An aspect is that the present invention is the design of board on chip (BOC) package for utilizing the space of bottom side of one package. In the top of the package, separated single die instead of stacked die is used to avoid increasing top thickness. This modified package structure is capable of decreasing whole package thickness and it can also be utilized for more space by facing any package structures such as BOC, FBGA and Flip-chip.
Another aspect of the present invention is that the modified BOC design package improves practical use by facing top package that has top-sided and bottom-sided structures toward one single bottom package in a package-on-package configuration.

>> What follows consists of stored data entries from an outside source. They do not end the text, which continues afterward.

First-principles data

PtPd2Al (P4/mmm) by GGA-PBEsol => energy of formation -0.7 eV/atom
PdSn2 (Fm-3m), -1.5% uniaxial strain parallel to [001] by PBEsol+DMFT => largest lasting moment of a d shell in the paramagnet 0.020 μB, largest instantaneous moment of a d shell 0.711 μB, mass enhancement of the quasiparticles 1.007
When CdBeSe2 (space group #33) is calculated with derived from AMSET without the carriers' screening of phonons (r2SCAN's bands fitted to HSE06's, with spin-orbit coupling), and from the phonons' Boltzmann equation (r2SCAN+rVV10), the maximum p-type thermoelectric figure of merit at 300 K (calculated κL) is 0.0185. We ran derived from AMSET without the carriers' screening of phonons (r2SCAN's bands fitted to HSE06's, with spin-orbit coupling), and from the phonons' Boltzmann equation (r2SCAN+rVV10) on half-Heusler ThNiSn and found that its maximum p-type thermoelectric figure of merit at 300 K (calculated κL) is 0.236. When Rb2SnP2 (space group #72) is calculated with derived from AMSET without the carriers' screening of phonons (r2SCAN's bands fitted to HSE06's, with spin-orbit coupling), and from the phonons' Boltzmann equation (r2SCAN+rVV10), the maximum p-type thermoelectric figure of merit at 300 K (calculated κL) is 0.0377. We ran derived from AMSET without the carriers' screening of phonons (r2SCAN's bands fitted to HSE06's, with spin-orbit coupling), and from the phonons' Boltzmann equation (r2SCAN+rVV10) on MgZnS2 (space group #33) (temperature: 300, bands: hse06, carriers: holes, doping: 19) and found that its maximum p-type thermoelectric figure of merit at 300 K (calculated κL) is 0.0121. When Mg4GeSi (space group #166) is calculated with derived from AMSET without the carriers' screening of phonons (r2SCAN's bands fitted to HSE06's, with spin-orbit coupling), and from the phonons' Boltzmann equation (r2SCAN+rVV10), the maximum p-type thermoelectric figure of merit at 300 K (calculated κL) is 0.109. When AgMg2AlTe4 (space group #121) is calculated with derived from AMSET without the carriers' screening of phonons (r2SCAN's bands fitted to HSE06's, with spin-orbit coupling), and from the phonons' Boltzmann equation (r2SCAN+rVV10), the maximum p-type thermoelectric figure of merit at 300 K (calculated κL) is 0.065. We ran derived from AMSET without the carriers' screening of phonons (r2SCAN's bands fitted to HSE06's, with spin-orbit coupling), and from the phonons' Boltzmann equation (r2SCAN) on Ag2BeGeSe4 (space group #82) and found that its maximum p-type thermoelectric figure of merit at 300 K (calculated κL) is 0.154. We ran derived from AMSET without the carriers' screening of phonons (r2SCAN's bands fitted to HSE06's, with spin-orbit coupling), and from the phonons' Boltzmann equation (r2SCAN+rVV10) on HgCd4Te5 (space group #160) and found that its maximum p-type thermoelectric figure of merit at 300 K (calculated κL) is 0.0887. When wurtzite-derived MgGeN2 is calculated with derived from AMSET without the carriers' screening of phonons (r2SCAN's bands fitted to HSE06's, with spin-orbit coupling), and from the phonons' Boltzmann equation (r2SCAN+rVV10), the maximum p-type thermoelectric figure of merit at 300 K (calculated κL) is 0.0022.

DFT results

formula, functional, remark, energy required to break the bond at T = 0 K [eV]
gas-phase dissociation Mo(NtBu)(OH) → Mo(OH) + NtBu, B2GP-PLYP-D3(BJ)//ωB97X-D3(BJ), not checked against measurements, 5.20
the gas-phase dissociation AlCpH2 → AlH2 + Cp, B2GP-PLYP-D3(BJ)//ωB97X-D3(BJ), not checked against measurements, 3.38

Computed values

At the r²SCAN level, Rh$_{10}$SnPb (Cmmm, no. 65) (1/1 superlattice) shows a mean distance from Pb to its 12 nearest neighbours of 2.814 Å.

First-principles data

Q: What does r2SCAN give for IrInSn (Fddd, orthorhombic)?
A: The V/N is 20.1 A^3/atom.

Q: What does r2SCAN give for NaTmS2 (R-3m)?
A: The V/N is 21.9 A^3/atom.
Experiment gives NaTmS2 (R-3m) a volume of 21.88 Å³/atom (293 K, diffraction).

Task: estimate the PBE result for CsCaAl5Ge3 (P4mm, tetragonal).
Answer: V/N 24.4 A^3/atom

Task: estimate the r2SCAN+rVV10 result for CdSb2Te4 (R-3m, rhombohedral).
Answer: V/N 31.4 A^3/atom

Task: estimate the PBE result for Pt3AgB (P3m1, trigonal).
Answer: V/N 14.4 A^3/atom

Task: estimate the r2SCAN result for α-Sr (non-spin-polarized).
Answer: V/N 56.8 A^3/atom
When Sr (Fm-3m) is measured, the volume is 56.32 Å³/atom (diffraction).

Q: What does r2SCAN+rVV10 give for α-Al2O3 (R-3c)?
A: The V/N is 8.5 A^3/atom.
Experimentally, it has a volume of 8.47 Å³/atom (300 K, diffraction).

Task: estimate the PBEsol result for Ba2PdH (R-3m, rhombohedral).
Answer: V/N 28.4 A^3/atom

Simulation summary

r²SCAN gives Cu<sub>2</sub>CdSiP<sub>4</sub> in Pc a crystallographic density D<sub>x</sub> of 4.81 g/cc and an E<sub>coh</sub> per atom of 3.45 eV/atom.

r²SCAN gives Nb<sub>4</sub>As<sub>3</sub>Se in P-6m2 a crystallographic density D<sub>x</sub> of 7.94 g/cc, a signed distance to the hull of all other phases (positive above) of 31 meV/atom, an E<sub>coh</sub> per atom of 5.41 eV/atom and a density of states at the Fermi level of 0.39 per eV per atom.

optB86b-vdW gives CsLaCuTe<sub>3</sub> in Cmcm a crystallographic density D<sub>x</sub> of 5.44 g/cc, a signed distance to the hull of all other phases (positive above) of 89 meV/atom and a density of states at the Fermi level of 0.89 per eV per atom.

r2SCAN+rVV10 predicts that BeIn<sub>6</sub>As<sub>4</sub>Se<sub>4</sub> in P-42m has a crystallographic density D<sub>x</sub> of 5.40 g/cc, a signed distance to the hull of all other phases (positive above) of 10 meV/atom and an E<sub>coh</sub> per atom of 3.39 eV/atom.

r2SCAN+rVV10 gives KMgP in P4/nmm a crystallographic density D<sub>x</sub> of 2.13 g/cc, a signed distance to the hull of all other phases (positive above) of -172 meV/atom and an E<sub>coh</sub> per atom of 2.91 eV/atom.

r²SCAN predicts that wurtzite BeS in P63mc has a crystallographic density D<sub>x</sub> of 2.35 g/cc, a signed distance to the hull of all other phases (positive above) of 8 meV/atom and an E<sub>coh</sub> per atom of 4.58 eV/atom. As measured, BeS (ZnS type, F-43m) has a density of 2.36 g/cm³. As measured, BeS (zincblende, F-43m) has a cohesive energy of 200.8 kcal/mol.

r²SCAN gives Ba<sub>2</sub>Ta<sub>5</sub>Nb<sub>9</sub>WO<sub>32</sub> in P1 a crystallographic density D<sub>x</sub> of 7.19 g/cc, a signed distance to the hull of all other phases (positive above) of 25 meV/atom and an E<sub>coh</sub> per atom of 7.00 eV/atom.

PBEsol gives Zr<sub>6</sub>MnCo<sub>12</sub>ZnAl<sub>6</sub> in R-3 a crystallographic density D<sub>x</sub> of 7.13 g/cc, a signed distance to the hull of all other phases (positive above) of 69 meV/atom and a density of states at the Fermi level of 0.24 per eV per atom.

Simulation summary

Pt₂CuAl₆ in I4/mmm (+1.5% (001) biaxial strain) was studied in GGA-PBE, where its unit-cell edge length a equals 4.223 angstrom, its unit-cell parameter c equals 17.49 angstrom, its theoretical density equals 6.558 g/cm^3, its average nearest-neighbor distance ⟨d_NN⟩ equals 2.557 angstrom, its smallest first-neighbour distance of copper equals 2.540 angstrom and its maximum first-shell Cu–neighbour separation r_max equals 2.540 angstrom.
Within GGA-PBEsol, ordered Pb₃P₀.₅As₁.₅ in R-3m is found to have a unit-cell edge length a of 9.600 angstrom, a unit-cell parameter c of 12.10 angstrom, a theoretical density of 7.733 g/cm^3, an average nearest-neighbor distance ⟨d_NN⟩ of 2.928 angstrom, a smallest first-neighbour distance of arsenic of 2.989 angstrom and a maximum first-shell As–neighbour separation r_max of 2.992 angstrom.
LaPdInO₄ in I4mm (external pressure of 16 GPa) was studied in GGA-PBE, where its unit-cell edge length a equals 3.904 angstrom, its unit-cell parameter c equals 11.49 angstrom, its theoretical density equals 8.047 g/cm^3, its average nearest-neighbor distance ⟨d_NN⟩ equals 2.119 angstrom, its smallest first-neighbour distance of indium equals 2.188 angstrom and its maximum first-shell In–neighbour separation r_max equals 2.188 angstrom.
Within LDA, a two-dimensional structure of Ga₄N₃Cl₃ (uniaxial Δa/a_0 = +1%, with a the shortest lattice vector) is found to have a unit-cell edge length a of 3.259 angstrom, a cell length b of 16.02 angstrom, an average nearest-neighbor distance ⟨d_NN⟩ of 1.944 angstrom, a thickness d from the bottommost to the topmost atom of 5.527 angstrom, a smallest first-neighbour distance of chlorine of 2.107 angstrom and a maximum first-shell Cl–neighbour separation r_max of 2.281 angstrom.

Simulation summary

Q: What does DFT (LDA) give for AgI (Fm-3m, #225) (remark: doubtful: it includes the strain energy of another functional's geometry)?
A: The relative energy vs. the P4/nmm polymorph is 44.08 meV per atom.

Task: estimate the PET-MAD-S 1.6 (machine-learned potential) result for WS3 (Pm-3m, #221) (remark: doubtful: it includes the strain energy of another functional's geometry).
Answer: relative energy vs. the P4/nmm polymorph 50.59 meV per atom

Task: estimate the DFT (LDA) result for BiOF (R-3m, #166).
Answer: relative energy vs. the P4/nmm polymorph 11.80 meV per atom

Its structure can also be used with flip-chip package for bottom side package.
Yet another aspect of the present invention is that the modified BOC design package improves practical use by applying to two BOC designs in a package-on-package configuration.
Yet another important aspect of the present invention is that it valuably supports and services the historical trend of reducing costs and increasing performance. These and other valuable aspects of the present invention consequently further the state of the technology to at least the next level.
Thus, it has been discovered that the multichip package system method of the present invention furnishes important and heretofore unknown and unavailable solutions, capabilities, and functional aspects for increasing chip density while minimizing the space required in systems. The resulting processes and configurations are straightforward, cost-effective, uncomplicated, highly versatile and effective, can be implemented by adapting known technologies, and are thus readily suited for efficiently and economically manufacturing stacked integrated circuit packaged devices.
While the invention has been described in conjunction with a specific best mode, it is to be understood that many alternatives, modifications, and variations will be apparent to those skilled in the art in light of the aforegoing description. Accordingly, it is intended to embrace all such alternatives, modifications, and variations that fall within the scope of the included claims. All matters hithertofore set forth herein or shown in the accompanying drawings are to be interpreted in an illustrative and non-limiting sense.